Level 3 Tanks on Grim Outlook
While the operator cut losses and increased sequential revenues in the fourth quarter (see Level 3 Cuts Q4 Losses), it warned that a decline in revenues from its managed modem business in 2004 would cut annual revenues by up to $150 million. An expected reduction in dialup capacity sales to AOL would account for the majority of this.
The carrier also noted that it would be unlikely to notice any significant impact from new services until late in 2004.
Level 3 recorded fourth quarter revenues of $988 million and a net loss of $121 million, compared with $874 million in revenues and a net loss of $247 million in the previous quarter. For 2003, revenues were $4.03 billion, compared with $3.11 billion in 2002, while net loss was $711 million, compared with $858 million.
Bizarrely, $80 million of the year's sales came from a coal mining business, but that's another sector on the decline, as 2002's revenues from the raw energy unit were $114 million.

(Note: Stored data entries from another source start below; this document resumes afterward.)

Relaxed structures: Ag2O

In strained Ag2O, one Ag atom in 16 was replaced by Mg, Zn or Pt. All runs used one cell of 24 atoms, in which the atoms and the lattice normal to the strained plane relaxed.

Ag2O (P42/nnm), under -0.8% of biaxial strain in the (001) plane, relaxed in PBEsol (VASP):
{"group": "P4_2/nnm", "origin": 2, "cell": {"a": 4.666, "c": 4.779}, "sites": [["Ag", "4e", 0, 0, 0.5], ["O", "2b", 0.25, 0.75, 0.75]]}

Ag2O (P42/nnm), under -0.8% of biaxial strain in the (001) plane, relaxed in PBE (CP2K) (doubtful: it relaxed to a cell whose proportions differ from the given one's by over 8%):
{"group": "P4_2/nnm", "origin": 2, "cell": {"a": 4.666, "c": 5.174}, "sites": [["Ag", "4e", 0, 0, 0.5], ["O", "2b", 0.25, 0.75, 0.75]]}

Mg substituting for Ag in Ag2O (P42/nnm), under -0.8% of biaxial strain in the (001) plane, 1 in 16, relaxed in PBEsol (VASP):
{"group": "C2/m", "cell": {"a": 9.059, "b": 13.197, "c": 7.492, "beta": 118.98}, "sites": [["Ag", "2a", 0, 0, 0], ["Ag", "4f", 0.25, 0.25, 0.5], ["Ag", "4g", 0, 0.2203, 0], ["Ag", "4i", 0.188, 0.5, 0.5569], ["Ag", "8j", 0.1314, 0.3526, 0.7896], ["Ag", "8j", 0.1538, 0.109, 0.723], ["Mg", "2b", 0, 0.5, 0], ["O", "4i", 0.1774, 0.5, 0.2737], ["O", "4i", 0.2315, 0.5, 0.8674], ["O", "8j", 0.007, 0.2189, 0.2783]]}

Zn substituting for Ag in Ag2O (P42/nnm), under -0.8% of biaxial strain in the (001) plane, 1 in 16, relaxed in PBEsol (VASP):
{"group": "C2/m", "cell": {"a": 9.316, "b": 13.197, "c": 7.55, "beta": 119.83}, "sites": [["Ag", "2a", 0, 0, 0], ["Ag", "4f", 0.25, 0.25, 0.5], ["Ag", "4g", 0, 0.2275, 0], ["Ag", "4i", 0.1972, 0.5, 0.5274], ["Ag", "8j", 0.1237, 0.3615, 0.7758], ["Ag", "8j", 0.1481, 0.1143, 0.7384], ["O", "4i", 0.1899, 0.5, 0.2469], ["O", "4i", 0.243, 0.5, 0.829], ["O", "8j", 0.0079, 0.2284, 0.2765], ["Zn", "2b", 0, 0.5, 0]]}

Zn substituting for Ag in Ag2O (P42/nnm), under -0.8% of biaxial strain in the (001) plane, 1 in 16, relaxed in PBE (CP2K) (doubtful: it relaxed to a cell whose proportions differ from the given one's by over 8%):
{"group": "C2/m", "cell": {"a": 10.338, "b": 13.197, "c": 8.247, "beta": 127.19}, "sites": [["Ag", "2a", 0, 0, 0], ["Ag", "4f", 0.25, 0.25, 0.5], ["Ag", "4g", 0, 0.238, 0], ["Ag", "4i", 0.216, 0.5, 0.4978], ["Ag", "8j", 0.1209, 0.3702, 0.7599], ["Ag", "8j", 0.1465, 0.1235, 0.7526], ["O", "4i", 0.2102, 0.5, 0.2334], ["O", "4i", 0.2458, 0.5, 0.7749], ["O", "8j", 0.0007, 0.2381, 0.2562], ["Zn", "2b", 0, 0.5, 0]]}

Pt substituting for Ag in Ag2O (P42/nnm), under -0.8% of biaxial strain in the (001) plane, 1 in 16, spin-polarized, relaxed in PBEsol (VASP):
{"group": "C2/m", "cell": {"a": 9.436, "b": 13.197, "c": 7.282, "beta": 116.83}, "sites": [["Ag", "2a", 0, 0, 0], ["Ag", "4f", 0.25, 0.25, 0.5], ["Ag", "4g", 0, 0.2582, 0], ["Ag", "4i", 0.247, 0.5, 0.4971], ["Ag", "8j", 0.1227, 0.1251, 0.7488], ["Ag", "8j", 0.1304, 0.3769, 0.7585], ["O", "4i", 0.0133, 0.5, 0.2766], ["O", "4i", 0.0178, 0, 0.288], ["O", "8j", 0.2367, 0.2501, 0.2145], ["Pt", "2b", 0, 0.5, 0]]}

Pt substituting for Ag in Ag2O (P42/nnm), under -0.8% of biaxial strain in the (001) plane, 1 in 16, spin-polarized, relaxed in PBE (CP2K) (doubtful: it relaxed to a cell whose proportions differ from the given one's by over 8%):
{"group": "C2/m", "cell": {"a": 10.248, "b": 13.197, "c": 7.618, "beta": 121.06}, "sites": [["Ag", "2a", 0, 0, 0], ["Ag", "4f", 0.25, 0.25, 0.5], ["Ag", "4g", 0, 0.2647, 0], ["Ag", "4i", 0.2458, 0.5, 0.4931], ["Ag", "8j", 0.1193, 0.1256, 0.7452], ["Ag", "8j", 0.1327, 0.3763, 0.7648], ["O", "4i", 0.0095, 0.5, 0.2654], ["O", "4i", 0.0184, 0, 0.2847], ["O", "8j", 0.2388, 0.2508, 0.22], ["Pt", "2b", 0, 0.5, 0]]}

The carrier has launched a number of new services in past months (see Level 3 Launches Field Support Service , Level 3 Offers Toll Free VOIP, Level 3 Expands VOIP Service, and Level 3 Offers Private Line Service) as it seeks to transform its business. This year, the company will launch wholesale residential VOIP during the first half to make better use of its proprietary softswitch platform that, according to Level 3, can reach 93 percent of the U.S. population. It also plans to provide IP VPNs with QOS capabilities on a wholesale basis.